Rarely does a car enter the Philippine market with so much buzz that it becomes the undeniable beacon for the brand. Honda has the Civic, Toyota its Corolla, Ford competes with its Fiesta and Mitsubishi has the Lancer as the bread and butter model. For Hyundai, the Elantra has seemingly taken over the cudgels in bannering the Korean brand. And it doesn't take much to find out why.
I used to race against MP Turbo-prepared second-generation Hyundai Elantras in the late 90s. Back then the car had the performance potential to make it stand out among the crowd. For one thing it had ABS--a novelty at that time. Fast forward 12 years later and we now have an Elantra that is just as packed with go-fast-look-good goodies. And being more reasonably priced than most of its competitors, it is no wonder why the Japanese are having a hard time coping with the ongoing Korean invasion.
The latest variant of the Elantra is this 1.6-liter manual that's supposed to be the entry-level variant but, as I've discovered, nothing much about it can be considered entry-level. From looks alone you know you're getting a big car. Its lines closely resemble that of its big brother, the Sonata's. Hyundai's fluidic design language brings out the best features of this car--the modern and aggressive front, the broad sculpted sides and a bulbous rear that reminds you of that shapely derriere plastered on those Coca-Cola billboards on EDSA.
Inside, the same amount of attention to detail as the exterior went into the design, the fit and finish of the Elantra. Though mostly made up of plastic, it's the basically the chiseled kind you can live with on a day-to-day basis. Even the seats share the same molded design language as the rest of the car. Aside from the single-DIN, iPod-ready JVC head unit, which seem to be out of place, the dash looks pretty clean and well organized. And with a sunglass pocket, two vanity mirrors and a cavernous trunk, there isn't really much left out of the equation.
Driving the 1600 Elantra is likewise a revelation. Power from the Gamma Multipoint fuel injected Dual-Continuously Variable Valve Timing (MPI D-CVVT) engine is ample and spritely.
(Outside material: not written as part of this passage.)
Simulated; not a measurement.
{"formula": "Na2CrF4", "space_group": "P2_1/c", "property": "orbital make-up of the electronic states", "method": {"name": "r²SCAN+U (U = 1 eV on Cr), with Löwdin's projections of the states", "program": "our DFT code", "known_error": "In our tests on eleven compounds of Cr to Ni, VASP's U, which acts on other orbitals than our DFT code's, gave the d states 1 to 9 points more of the valence edge, in one made the lowest empty state another band's, and moved the d states' centre up by up to 0.4 eV and the anion's p down by up to 0.6 in the five where those were compared, while another choice of orbitals often changes a share by 10 to 60% of itself."}, "notes": ["Our DFT code projects the states on free atoms' orbitals, made orthogonal by Löwdin's method, and our own script averages over energy, so counts and shares are approximate.", "A shell's centre is the mean energy of the middle 80% of its filled states, over all its element's atoms, and its marks are the means around their 10% and 90% points. Its count includes its share of the bonds, so a formally empty shell has one too.", "What a shell has below the lowest energy that is counted, as in the 2s bands of N, O and F, is left out, so its count can be short.", "Energies are from the valence-band top, and states are counted down to −12 eV. A shell may have gaps between its marks, so its centre is a mean and needn't be a level. Weight in a distant band can pull a mark far out, and the centre too.", "The U lowers the filled states of the shell that it acts on and raises the empty ones, so these figures depend on its size.", "The shares of the highest filled and the lowest empty state are means over any states that are degenerate with them. Those within 0.3 eV can differ, since a flatter band nearby can outweigh that state.", "The rest of the states lies in shells that aren't named, such as most elements' outer s, or in no orbital, as between the atoms. At the lowest empty state it is so large that the named shells are a poor description. Most metals' empty p shells aren't projected on, so their neighbours' counts and shares take in part of that weight.", "The remaining notes are on the crystal's structure and ground state.", "In our tests on five chlorides and bromides, the gap in r²SCAN with a U was up to 1.5 eV too narrow. We have tested no fluoride, whose gap may be several eV too narrow.", "r²SCAN+U can choose the wrong magnetic order, or give one to a crystal that really has none."], "caution": "The crystal's structure or ground state is in some doubt; see the notes after the results.", "structure": {"cell": {"a": 3.357, "b": 9.36, "c": 5.641, "beta": 92.77}, "sites": [["Na", "4e", 0.4874, 0.1822, 0.5783], ["Cr", "2a", 0, 0, 0], ["F", "4e", 0.0072, 0.6958, 0.6321], ["F", "4e", 0.4307, 0.0486, 0.2416]], "relaxed_in": "r²SCAN+U (U = 1 eV on Cr)", "starting_structure": "a measured one from the Crystallography Open Database"}, "values": {"filled_shells": {"Cr 3d": {"electrons_per_atom": 4.3, "centre_eV": -1.71, "lower_mark_eV": -6.4, "upper_mark_eV": -0.1}, "F 2p": {"electrons_per_atom": 5.7, "centre_eV": -5.9, "lower_mark_eV": -6.9, "upper_mark_eV": -5.1}}, "shares_within_0.3_eV_of_the_valence_band_top_percent": {"Cr 3d": 80, "F 2p": 12, "the rest": 7}, "shares_within_0.3_eV_of_the_conduction_band_bottom_percent": {"Cr 3d": 74, "F 2p": 13, "the rest": 13}, "shares_of_the_highest_filled_state_percent": {"Cr 3d": 82, "F 2p": 11, "the rest": 6}, "shares_of_the_lowest_empty_state_percent": {"Cr 3d": 11, "F 2p": 2, "the rest": 87}, "other_spins_edge_below_the_valence_band_top_eV": 4.86, "other_spins_edge_above_the_conduction_band_bottom_eV": 0.02, "top_and_bottom_have_opposite_spins": false}, "ground_state": {"method": "r²SCAN+U", "program": "our DFT code", "energy_above_hull_meV_per_atom": 68, "magnetic_order": "ferromagnetic", "kind_of_order_is_decided_in_this_method": false}, "notes_on_the_results": {"notes": ["The remaining notes are on the crystal's structure and ground state.", "The lowest calculated mixture of competing phases rests on the fitted energy of Cr, with which that metal's compounds are usually off by 0.1 eV for each of its atoms, and seldom by over 0.3. Alloys and other metal-rich compounds of Cr are left out in r²SCAN+U, and one of them might lower the mixture.", "The magnetic order is undecided, since the lowest states are too close to rank with confidence.", "The electrons with a U may settle in several states, and this is the lowest that a search found in this cell."]}, "run_times": {"this_property": ["Our DFT code, r²SCAN+U single point with density of states (14 atoms, 120 k-points, 1,020-point k-mesh for the density of states, spin-polarised): 32 s on 16 vCPUs (AMD EPYC)."]}}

With 128 horses and close to 157Nm of torque at the driver's disposal, it feels alive and easy to motivate. Low-end acceleration is quite delightful making it perfect for weaving in and out of traffic despite its sizeable dimensions. On the other end of the stick, steady highway cruising reveals an astounding 24km/L fuel economy figure based on the car's onboard computer. Keeping an eye on the instantaneous fuel consumption display lets you see when fuel use drops down to zero--that is when you back off the gas while in gear. So with the Elantra, as with many of the newer cars nowadays, you can actually forget about going to neutral when you want to save some precious drops of gasoline.
If you do care to do some extensive driving you will find that at least the pedals are easy on the calves. The six-speed (yes, it actually has six forward gears!) manual shifting action is precise and direct, which unfortunately can't be said about its steering. Even if it feels light with an electric motor doing assist duties, it doesn't have the throwback you would have been used to if you grew up with a car on hydraulic power steering. It's basically like playing with a pre-force feedback gaming wheel.
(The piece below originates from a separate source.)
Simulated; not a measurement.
{"formula": "Co3RhIr2", "space_group": "P2_1/m", "property": "magnetic ground state among collinear orders", "method": {"name": "r²SCAN", "program": "dft", "known_error": "On metals of V to Ni other than oxides and halides in our tests, it told rightly whether a magnet has a net moment or is an antiferromagnet in 82 of 96, made strong magnets' net moments 14% too large on average, and gave moments to 13 of 22 that have no magnetic order. Its competing phases and elements may have used any of our builds. Put on one zero, their energies agreed within 0.13 meV per atom in nine of ten, but about one magnetic run in fifty ended in another state."}, "notes": ["The moments are spins alone, and a site's is that within a sphere whose radius is about 0.4 of its atom's shortest bond.", "A label such as Co1 counts that element's sites, in the structure's order.", "The values with spin–orbit coupling rest on a further run, with no atom moved and the spins started along c. All the others leave it out.", "Moments that are too large can reverse the polarisation's sign, as they do in iron.", "r²SCAN puts the magnetic metals Cr, Fe and Co too low in energy beside many of their compounds, so one that has been made can seem unstable, most of all where that element is among its competing phases.", "In our tests r²SCAN made most magnetic metals' net moments too large, a few by over half. A weak moment can be several times too large, and even a large one may not be real."], "caution": "Some of these results are doubtful; see the notes after them.", "values": {"magnetic_order": "ferromagnetic", "kind_of_order_is_decided_in_this_method": false, "net_moment_μB_per_formula_unit": 8.02, "magnetisation_T": 1.21, "site_moments_μB": {"Co1": 2.16, "Co2": 2.18, "Co3": 2.18, "Rh": 0.67, "Ir1": 0.58, "Ir2": 0.63}, "spin_polarisation_at_fermi_level_percent": -59, "with_spin_orbit": {"sizes_of_spin_moments_μB": {"Co": 2.15, "Rh": 0.65, "Ir": 0.55}, "net_spin_moment_μB_per_formula_unit": 7.83}, "without_it_on_the_same_k_points": {"sizes_of_spin_moments_μB": {"Co": 2.17, "Rh": 0.65, "Ir": 0.59}, "net_spin_moment_μB_per_formula_unit": 7.94}, "list_of_orders": [{"order": "parallel spins", "energy_meV_per_magnetic_atom": 0}, {"order": "spins opposed in none of the Co1–Co3 pairs at 2.65 Å, none of the Co2–Co2 pairs at 2.66 Å, none of the Co1–Co2 pairs at 4.17 Å and all of the Co3–Co3 pairs at 4.50 Å", "energy_meV_per_magnetic_atom": 2.2}, {"order": "spins opposed in none of the Co1–Co3 pairs at 2.65 Å, none of the Co2–Co2 pairs at 2.66 Å, half of the Co1–Co2 pairs at 4.17 Å and half of the Co3–Co3 pairs at 4.50 Å", "energy_meV_per_magnetic_atom": 39}, {"order": "spins opposed in all of the Co1–Co3 pairs at 2.65 Å, 1/3 of the Co2–Co2 pairs at 2.66 Å, none of the Co1–Co2 pairs at 4.17 Å and all of the Co3–Co3 pairs at 4.50 Å", "energy_meV_per_magnetic_atom": 120}]}, "structure": {"cell": {"a": 4.604, "b": 2.656, "c": 12.687, "beta": 96.91}, "sites": [["Co", "2e", 0.1384, 0.25, 0.1688], ["Co", "2e", 0.2514, 0.25, 0.4996], ["Co", "2e", 0.3589, 0.25, 0.8321], ["Rh", "2e", 0.5289, 0.25, 0.3339], ["Ir", "2e", 0.7502, 0.25, 0.9993], ["Ir", "2e", 0.9723, 0.25, 0.666]], "relaxed_in": "r²SCAN", "starting_structure": "a calculated one from the Alexandria database"}, "ground_state": {"method": "r²SCAN", "program": "dft", "energy_above_hull_meV_per_atom": 50}, "notes_on_the_results": {"notes": ["By their coarse meshes of k-points, the list's energies can be several meV off.", "The polarisation is averaged over about 0.1 eV, and is negative since it favours the minority spin.", "The magnetic order is undecided, since the lowest states are too close to rank with confidence. One of them has opposed spins and no net moment, and the values are for another.", "This is the lowest state found from 39 collinear starts. The list's distances and energies, per Co, are from rougher runs with fewer k-points, on the structure relaxed from parallel spins. With the two compared states relaxed and with the full k-points, the best other state lies 1.0 meV per Co higher. The list leaves out further states, from +59 up."]}}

At least the ride isn't as vague. In fact, it feels composed and planted with bumps easily soaked up by the MacPherson strut fronts and Torsion Beam axle rears. I used to own an FD Civic and I can say that the Elantra rides that much smoother and gentler on the bum.
But the real ace up this 1.6-liter manual Elantra’s sleeve is its price. At P798,000 this variant is a certified steal. Fleet managers will surely look hard for a package as complete and as value-laden as this, while starting families now have an option to go up the ranks and bypass the smaller fuel misers that cost some tens of thousands of pesos more. Of course, the Elantra also gives boy-racer wannabees a fresher platform to work with.
Basically the only things that give this 1.6-liter MT Elantra away are the rear drum brakes, the less than fashionable 16-inch wheels, the aforementioned aftermarket stereo and the dull steering feel. Everything else seems to have come from the same 1.8-liter assembly line in terms of quality and that speaks well about Hyundai’s product planning intentions.
We can't wait for the next generation of updates the Japanese are planning for their sub-compacts. With the Elantra around, however, it will take some tedious number crunching to weigh what matters most to the customer. So far, the Elantra has the bases well covered.